As far as active UX/UI improvements go in this stage, it all comes down to testing, plain and simple. Considering the huge percentage of users that leave or unsubscribe at the first sign of any tiny glitch or delay, every minute detail needs to be vetted and improved when possible. Developing MVP’s for every step is the best way to get an actual usable product in the hands of both experts and average users to see how they are received. The iterative testing process needs continuous input – test, feedback, solution, test again – to operate correctly, and the more incoming data, the better.
At this point, the devil’s in the details. You’re about to finally launch this product you’ve worked so hard on, and it’s easy to overlook small aspects that could sink your app once it’s live. Slow loading, unnecessary features, payment portal issues…these needs have to be closely monitored both before the launch and for the crucial period post-launch. If any sort of actual sales are occurring through your app or website, you need to verify smooth operations independently, from data input (hint: don’t ask for too much info!) to confirmation notifications.
Don’t be afraid to start collecting reviews and testimonials to aid in your marketing efforts. If there are positive responses to various aspects of your UX/UI, you should be letting the public know via social media blasts or press releases. Even comments about font or color palette should be taken seriously; many users base their first impression solely on the home page design, so it’s definitely worth the effort to make sure it’s perfect.
So, if you’ve come out ahead after the launch, things are looking good.

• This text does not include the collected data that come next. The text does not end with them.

V2CoSn (Immm)

V2CoSn was built from V2CoGa (Immm) by replacing Ga by Sn.

How was it computed?
Structure relaxed by r2SCAN in the program VASP. Also run on that structure: RPA@r2SCAN (VASP). Relaxed separately: PBEsol (VASP) and the machine-learned potential PET-OMat-S.

Computing times, on virtual CPUs of a shared Intel Xeon server
Method | k-points | One run
r2SCAN (VASP) | 14×14×14 | not given
r2SCAN (GPAW) | 14×14×14 | 9.6 min on 8 CPUs
PBEsol (VASP) | 14×14×14 | not given
MS-PBEl (VASP) | 14×14×14 | not given
RPA@r2SCAN (VASP) | n/a | not given
PET-OMat-S | n/a | under 1 s on 1 CPU
One run is the wall time to compute the 4-atom cell from scratch, at fixed geometry with those k-points, plus any analysis of its bands, orbitals and charges, which differs between methods. The RPA's time for a cell covers about twenty starts of its program, on the primitive cell and several k-meshes, which count as one run.

A machine-learned potential finds that this structure, once disturbed, distorts and gains at least 8 meV per atom. The properties listed below are for a state with no moment on Co. The RPA's numerical error is about 5 meV per atom in a crystal with a clear gap and 15 in one without, or at times three times that, so it doesn't resolve smaller differences. Its formation energies count from magnetic elements whose own energies can be 0.1 to 0.2 eV per atom off. The Fermi velocity is from interpolated bands, which at times puts it 10 to 20% too low. The density of states is a broadened average over interpolated bands, and can be 20% or more from the value at the Fermi level itself.

What does the calculation predict?
Property | r2SCAN | PBEsol | RPA@r2SCAN | PET-OMat-S
Formation energy (eV/atom) | −0.020 | −0.115 | −0.122 | −0.051
Volume per atom (Å³) | 13.95 | 13.69 | n/a | 14.24
Bulk modulus (GPa) | n/a | n/a | n/a | 160
Density of states at E_F (states/eV per atom) | 0.90 | 0.93 | n/a | n/a
Mean Fermi velocity (10⁵ m/s) | 2.9 | 2.8 | n/a | n/a

It has no band gap in r2SCAN, and the states at the Fermi level are mainly V d and Co d.

What is known of its stability?
At 0 K, PET-OMat-S finds it unstable, with imaginary vibration in a supercell of 64 atoms (down to 81i cm⁻¹).

Where are the atoms?
The crystal is orthorhombic (Immm). Its primitive cell in POSCAR format:
V2CoSn
1.0
0 0 3.2496
0 4.0234 0
-4.2691 -2.0117 -1.6248
V Co Sn
2 1 1
Direct
0.7612 0.7612 0.5225
0.2388 0.2388 0.4775
0.5 0 0
0 0.5 0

Crystal record: InGaS3 (R3m)

This crystal was modelled from InGaTe3 (R3m; itself made from In2Te3 by substitution) by replacing Te by S.

How was it computed?
VASP relaxed the cell in r2SCAN+D3(BJ), with PBE PAW potentials (S, Ga_d, In_d), a 450 eV cutoff, Gaussian smearing of 0.1 eV. That geometry also served for the hybrid HSE06+D3(BJ) (VASP). A copy was also relaxed with rev-vdW-DF2 (VASP).

Computing times, on virtual CPUs of a shared AMD EPYC server
Method | k-points | One run
r2SCAN+D3(BJ) (VASP) | 12×12×12 | 4.3 min on 2 CPUs
rev-vdW-DF2 (VASP) | 12×12×12 | 2.3 min on 2 CPUs
HSE06+D3(BJ) (VASP) | 7×7×7 | 52 min on 16 CPUs
One run is the wall time to compute the 5-atom cell from scratch, at fixed geometry with those k-points, plus any analysis of its bands, orbitals and charges, which differs between methods.

A machine-learned potential finds that this structure, once disturbed, distorts and gains at least 79 meV per atom. The formation energy's elemental references include the S8 molecule.

Where are the atoms?
The crystal is trigonal (R3m). Its primitive cell in JSON:
{"lattice_angstrom": [[1.8288, 3.1675, 0.0], [-1.8288, 3.1675, 0.0], [0.0, -2.1117, 8.8471]], "species": ["Ga", "In", "S", "S", "S"], "fractional": [[0.4004, 0.4004, 0.2011], [0.6024, 0.6024, 0.8072], [0.2199, 0.2199, 0.6596], [0.7738, 0.7738, 0.3214], [0.0035, 0.0035, 0.0106]]}

What does the calculation predict?
Property | r2SCAN+D3(BJ) | HSE06+D3(BJ) | rev-vdW-DF2
Band gap (eV) | 0.66 | 1.16 | 0.18
Formation energy (eV/atom) | −0.731 | n/a | −0.622
Volume per atom (Å³) | 20.50 | n/a | 20.66
Harmonic-mean electron mass (m_e) | 0.268 | n/a | n/a

In r2SCAN+D3(BJ) the gap is indirect; the valence edge is mainly S p. BEEF-vdW in the program VASP disagrees on the volume per atom, giving 22.46 Å³.

What has been measured?
A sample of this composition has been made, with a cell that fits P65 (Toksumakov et al., 2022).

CdSnSTe (P3m1)

This crystal was derived from CdHgSTe (P3m1; itself made from CdTe by substitution) by replacing Hg by Sn.

The geometry is from PBEsol (GPAW, 550 eV cutoff) under symmetry constraints. Single-point runs followed with r2SCAN (VASP). Values from the machine-learned potential PET-MAD-S 1.6 follow a separate relaxation.

Computing times, on virtual CPUs of a shared server
Method | k-points | One run
PBEsol (GPAW) | 9×9×5 | 2.6 min on 2 CPUs
r2SCAN (VASP) | 9×9×5 | not given
PET-MAD-S 1.6 | n/a | under 1 s on 1 CPU
One run is the wall time to compute the 4-atom cell from scratch, at fixed geometry with those k-points, plus any analysis of its bands, orbitals and charges, which differs between methods.

The cell's proportions changed by 27% as it relaxed. A machine-learned potential finds that this structure, once disturbed, distorts and gains at least 36 meV per atom. Spin-orbit coupling is left out of the properties listed below, though the crystal holds Te. The formation energy's elemental references include the S8 molecule. In PBEsol, the valence edge lies off the points of symmetry and was only roughly located, which at times puts the hole mass 10% or more off.

data_CdSnSTe
_symmetry_space_group_name_H-M 'P3m1'
_symmetry_Int_Tables_number 156
_cell_length_a 4.147
_cell_length_b 4.147
_cell_length_c 8.645
_cell_angle_alpha 90
_cell_angle_beta 90
_cell_angle_gamma 120
loop_
_atom_site_label
_atom_site_fract_x
_atom_site_fract_y
_atom_site_fract_z
S1 0.3333 0.6667 0.4103
Cd1 0.6667 0.3333 0.4846
Te1 0.6667 0.3333 0.8289
Sn1 0.3333 0.6667 0.0262

Cd has 3 S at 2.48 and 1 Te at 2.98 Å; Sn has 3 Te at 2.94 Å.

Property | PBEsol | PET-MAD-S 1.6 | r2SCAN
Band gap (eV) | 0.42 | n/a | 0.68
Formation energy (eV/atom) | −0.270 | −0.398 | n/a
Volume per atom (Å³) | 32.19 | 34.59 | n/a
Harmonic-mean electron mass (m_e) | 0.384 | n/a | 0.411
Harmonic-mean hole mass (m_e) | 0.36 | n/a | 0.38

In PBEsol the gap is indirect; the valence edge is mainly S p and Te p.

At 0 K, PET-MAD-S 1.6 finds almost no stiffness against one strain.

Trigonal Hf10Si6C from first principles

Hf10Si6C was derived from Nb10Si6C (P-31m; itself a constructed crystal) by replacing Nb by Mo, then replacing Mo by Hf.

Method
The geometry is from r2SCAN (VASP, 520 eV cutoff) under symmetry constraints. Single-point runs followed with SG4 (VASP) and AM05 (VASP). Values from the machine-learned potential PET-MAD-S 1.6 follow a separate relaxation.

Computing times, on virtual CPUs of a shared Intel Xeon server
Method | k-points | One run
r2SCAN (VASP) | 5×5×6 | not given
r2SCAN (GPAW) | 5×5×6 | 4.8 min on 8 CPUs
SG4 (VASP) | 5×5×6 | not given
AM05 (VASP) | 5×5×6 | not given
PET-MAD-S 1.6 | n/a | under 1 s on 1 CPU
One run is the wall time to compute the 17-atom cell from scratch, at fixed geometry with those k-points, plus any analysis of its bands, orbitals and charges, which differs between methods.

The formation energy's elemental references include diamond-cubic C. SG4 is a GGA for solids, built on the semiclassical atom's expansion to fourth order. The density of states is a broadened average over interpolated bands, and can be 20% or more from the value at the Fermi level itself.

Structure
data_Hf10Si6C
_symmetry_space_group_name_H-M 'P-31m'
_symmetry_Int_Tables_number 162
_cell_length_a 7.833
_cell_length_b 7.833
_cell_length_c 5.511
_cell_angle_alpha 90
_cell_angle_beta 90
_cell_angle_gamma 120
loop_
_atom_site_label
_atom_site_fract_x
_atom_site_fract_y
_atom_site_fract_z
C1 0 0 0
Si1 0 0.6014 0.2507
Hf1 0.3333 0.6667 0
Hf2 0.3333 0.6667 0.5
Hf3 0 0.2415 0.2424

Properties
Formation energy (eV/atom): r2SCAN gives −0.873, PET-MAD-S 1.6 gives −0.868
Volume per atom (Å³): r2SCAN gives 17.22, PET-MAD-S 1.6 gives 17.24
Bulk modulus (GPa): PET-MAD-S 1.6 gives 135
Density of states within 0.4 eV of E_F (states/eV per atom): r2SCAN gives 0.46, SG4 gives 0.51, AM05 gives 0.51

It has no band gap in r2SCAN, and the states at the Fermi level are mainly Hf d.

Stability
At 0 K, PET-MAD-S 1.6 finds no imaginary vibration in a supercell of 34 atoms.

RbAu3AsI (P3m1)

This crystal was modelled from CsAu3NI (P3m1; itself made from CsCu3S2 by substitution) by replacing Cs by Rb, then replacing N by As.

How was it computed?
We optimised the atoms and lattice with plane-wave PBEsol in VASP, keeping the symmetry. For comparison we relaxed it with the machine-learned potential PET-OMat-S.

Computing times, on virtual CPUs of a shared server
Method | k-points | One run
PBEsol (VASP) | 8×8×6 | 4.6 min on 1 CPU
PET-OMat-S | n/a | under 1 s on 1 CPU
One run is the wall time to compute the 6-atom cell from scratch, at fixed geometry with those k-points, plus any analysis of its bands, orbitals and charges, which differs between methods.

Spin-orbit coupling is left out of the properties listed below, though the crystal holds I. The formation energy's elemental references include the I2 molecule.

Where are the atoms?
data_RbAu3AsI
_symmetry_space_group_name_H-M 'P3m1'
_symmetry_Int_Tables_number 156
_cell_length_a 5.894
_cell_length_b 5.894
_cell_length_c 6.261
_cell_angle_alpha 90
_cell_angle_beta 90
_cell_angle_gamma 120
loop_
_atom_site_label
_atom_site_fract_x
_atom_site_fract_y
_atom_site_fract_z
As1 0.3333 0.6667 0.7017
I1 0 0 0.3301
Rb1 0.6667 0.3333 0.5727
Au1 0.1602 0.3204 0.9651

What is known of its stability?
At 0 K, PET-OMat-S finds it unstable against strain.

What does the calculation predict?
Property | PBEsol | PET-OMat-S
Band gap (eV) | 0.15 | n/a
Formation energy (eV/atom) | −0.240 | −0.319
Volume per atom (Å³) | 31.39 | 35.25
Computed properties of TaMo3S4Se4 (P3m1)

TaMo3S4Se4 was derived from TaW3S4Se4 (P3m1; itself made from WS2 by substitution) by replacing W by Mo.

VASP relaxed the cell in PBE+D3(BJ), with PBE PAW potentials (S, Se, Mo_sv, Ta_pv), a 450 eV cutoff, Gaussian smearing of 0.1 eV.

Computing times, on virtual CPUs of a shared server
Method | k-points | One run
PBE+D3(BJ) (VASP) | 11×11×1 | not given
r2SCAN (GPAW) | 11×11×1 | 4.7 min on 4 CPUs
One run is the wall time to compute the 12-atom cell from scratch, at fixed geometry with those k-points, plus any analysis of its bands, orbitals and charges, which differs between methods.

The density of states is a broadened average over interpolated bands, and can be 20% or more from the value at the Fermi level itself. The formation energy's elemental references include the S8 molecule.

data_TaMo3S4Se4
_symmetry_space_group_name_H-M 'P3m1'
_symmetry_Int_Tables_number 156
_cell_length_a 3.25
_cell_length_b 3.25
_cell_length_c 24.742
_cell_angle_alpha 90
_cell_angle_beta 90
_cell_angle_gamma 120
loop_
_atom_site_label
_atom_site_fract_x
_atom_site_fract_y
_atom_site_fract_z
S1 0.6667 0.3333 0.0543
S2 0.6667 0.3333 0.5652
S3 0.3333 0.6667 0.9385
S4 0.6667 0.3333 0.6891
Se1 0.3333 0.6667 0.3098
Se2 0.3333 0.6667 0.446
Se3 0.6667 0.3333 0.1887
Se4 0.3333 0.6667 0.8086
Ta1 0.3333 0.6667 0.1174
Mo1 0.6667 0.3333 0.378
Mo2 0.3333 0.6667 0.6271
Mo3 0.6667 0.3333 0.8773

Property | PBE+D3(BJ)
Formation energy (eV/atom) | −0.858
Volume per atom (Å³) | 18.86
Density of states within 0.4 eV of E_F (states/eV per atom) | 0.20

It has no band gap in PBE+D3(BJ).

Reviews are good, downloads are brisk, and your investors seem happy. It would be a mistake, however, to let your guard down or stop critically evaluating your app. After all, churn is an inevitable part of the app marketplace; this report claims the average lifespan of an app from download to uninstall is just over 5 days. This is a sobering statistic, but not an insurmountable one. By following the steps laid out above – i.e. constant testing and troubleshooting, review and comment monitoring, etc. – you can greatly improve your odds. Some monitoring software can identify where most users leave an app or website, which gives you great insight into where you might be running into UX/UI trouble.
That said, it’s worth noting that the same report above reports that 40% of users that have uninstalled an app end up reinstalling that same app. There are some factors, like excessive data usage, that are really out of the developer’s control. The takeaway here is that you should focus on high-level engagement for the first-time downloader, and do your best to offer promotions and news of improvements to re-engage those users later on.
Likewise, the whole subject of features is one you need to be vigilant about. Unnecessary or redundant features during the development testing phase should be eliminated after feedback. If they haven’t, it may become a problem after deployment, as extraneous features make UX/UI clunky and slow. If feedback is telling you that you need to adjust or add a particular feature, make absolutely certain your current users are well aware of the benefits of it, and how best to use it to their advantage.
If you do have to eventually update your mobile app, give your users plenty of warning. Offering some sort of incentive to take the time to update is a good move, as well…something like points, free shipping, or credit towards a future purchase is ideal. Everyone likes free stuff!
Wrapping it Up
To wrap up, just remember that your user’s satisfaction on your digital landscape is more important than almost any other part of your business. Make sure your app development partner gives the UX/UI part of your app or website the priority it needs, and ask them repeatedly how they can improve it. Constant vigilance and improvement is the way to ensure your users download and keep your app. It’s hard work, but it’s worth it.